The 12,000-sq.-ft. bakery has operated in the same location, two blocks from the capitol building, for 66 years, with Todd's father, Rudy, purchasing the bakery in 1968. The key to its success has been the family's commitment to offering the very best quality products to the marketplace, Wagner says.
To help bring more quality products to the public, Wagner turned to farmer's markets instead of opening additional storefronts. “I originally turned down the farmer's markets because all they wanted were breads, and we don't do many breads. But as the product demand expanded, I got into them because I saw it as an area for growth,” he says.

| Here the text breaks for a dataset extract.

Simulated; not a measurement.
{"formula": "Ca2Au6Sn", "space_group": "P-3m1", "property": "orbital make-up of the electronic states", "method": {"name": "r²SCAN, with Löwdin's projections of the states", "program": "our DFT code", "known_error": "In our tests on 61 crystals, our DFT code and VASP agreed within 0.05 eV on a centre and 1 point on a share nine times in ten, but another choice of orbitals often changes a share by 10 to 60% of itself, and typically moves a centre by 0.1 eV, or by 0.3 for an early metal's d and 0.7 for a metal's p."}, "notes": ["Our DFT code projects the states on free atoms' orbitals, made orthogonal by Löwdin's method, and our own script averages over energy, so counts and shares are approximate.", "A shell's centre is the mean energy of the middle 80% of its filled states, over all its element's atoms, and its marks are the means around their 10% and 90% points. Its count includes its share of the bonds, so a formally empty shell has one too.", "Energies are from the Fermi level, and states are counted down to −12 eV, or −17 for Sn 5s and Sn 5p. A shell may have gaps between its marks, so its centre is a mean and needn't be a level. Weight in a distant band can pull a mark far out, and the centre too.", "Densities of states are of both spins, and are converged to about 5%, except beside narrow peaks and in dips. Those at the Fermi level are averaged over about 0.1 eV, so beside a steep edge they take in its tail.", "The empty d shell of Ca is projected on for the shares, and not for the counts.", "The d shell of Ca is wide enough to take in part of the neighbours' states, so its weight at the Fermi level can be too high.", "These states are calculated without spin–orbit coupling, which would split Au 5d and Sn 5p."], "caution": "Some of these results are doubtful; see the notes after them.", "structure": {"cell": {"a": 6.352, "c": 5.568}, "sites": [["Ca", "2d", "1/3", "2/3", 0.167], ["Au", "6i", 0.1871, 0.8129, 0.676], ["Sn", "1a", 0, 0, 0]], "relaxed_in": "r²SCAN", "starting_structure": "a calculated one from the Alexandria database"}, "values": {"filled_shells": {"Au 5d": {"electrons_per_atom": 9.8, "centre_eV": -4.51, "lower_mark_eV": -5.9, "upper_mark_eV": -2.9}, "Sn 5s": {"electrons_per_atom": 1.6, "centre_eV": -7.68, "lower_mark_eV": -9.4, "upper_mark_eV": -1.6}, "Sn 5p": {"electrons_per_atom": 3.2, "centre_eV": -3.39, "lower_mark_eV": -6.4, "upper_mark_eV": -0.7}}, "states_at_the_fermi_level_per_eV_per_atom": 0.3, "mean_states_per_eV_per_atom_in_ranges_from_the_fermi_level": {"−1.5 to 0 eV": 0.34, "−0.3 to 0 eV": 0.36, "0 to 0.3 eV": 0.29, "0 to 1.5 eV": 0.36}, "shares_at_the_fermi_level_percent": {"Ca 3d": 19, "Sn 5p": 16, "Au 5d": 14, "Sn 5s": 4, "the rest": 47}, "states_at_the_fermi_level_per_eV_per_atom_of_its_element": {"Ca 3d": 0.26, "Au 5d": 0.062, "Sn 5s": 0.11, "Sn 5p": 0.43}}, "ground_state": {"method": "r²SCAN", "program": "our DFT code", "energy_above_hull_meV_per_atom": 6, "magnetic_order": "none"}, "notes_on_the_results": {"notes": ["Within 1.5 eV of the Fermi level the density of states, per eV and atom and averaged over about 0.1 eV, is highest (0.50) at +1.05 eV. Within 1.5 eV of the Fermi level it is lowest (0.27) at −0.65 eV.", "The rest of the states lies in shells that aren't named, such as most elements' outer s, or in no orbital, as between the atoms. At the Fermi level it is so large that the named shells are a poor description. Most metals' empty p shells aren't projected on, so their neighbours' counts and shares take in part of that weight."]}, "run_times": {"this_property": ["Our DFT code, r²SCAN single point with density of states, 2 runs (9 atoms, 7×7×7 k-mesh, 12×12×12 k-mesh for the density of states): 18 to 20 s each on 16 vCPUs (AMD EPYC).", "Of these, the runs added for the analysis of the shells (methods run: r²SCAN) used 4.8 vCPU-minutes.", "Of these, the runs added for the analysis of the Fermi level (methods run: r²SCAN) used 5.3 vCPU-minutes.", "A calculation may also rest on runs that weren't added for it."]}}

One market is located 10 blocks from the store, right along the waterfront in an upwardly mobile economic area. The cost of opening another location in that area would be very expensive. “This way the bakery gets exposure for low cost,” he adds.
To help keep operating costs and product prices in balance, Wagner keeps track of the purchasing price of primary ingredients on two 8-ft. long boards in the production area. “We pay premium prices to get the best ingredients. We still crack our own eggs and use butter. Our motto is: ‘Buy the best. We do.'”
While most of Wagner's advertising is through wordof-mouth, the bakery helps keep its name in front of consumers through donations and its relationship with organizations for disabled adults and at-risk teenagers. Wagner has established a six-year relationship with one such organization for disabled adults, which provides the bakery with its clean up crew, an area where Wagner had previously experienced high turnover.
Wagner trained the organization's management how to clean the bakery, and they in turn train the employees they send to the bakery. Employees may change, but they come onto the job knowing what is required. “It has gone incredibly well. I thought in the beginning that it might cause problems, but my staff has been very receptive. It's the neatest thing to watch them overcome their adversities,” he says.
Part of this commitment to community may stem from the Wagner family's commitment to the bakery. At one time, four generations of Wagners worked in the bakery. Along with Rudy and Todd, Wagner's grandfather worked in the bakery for 22 years. Wagner's mother, Linda, and wife, Heidi, help with the bookkeeping and his daughter, Tasha, helps out one day a week.
“Our staff, product line and location all play an integral part in the reputation we have built,” Wagner says.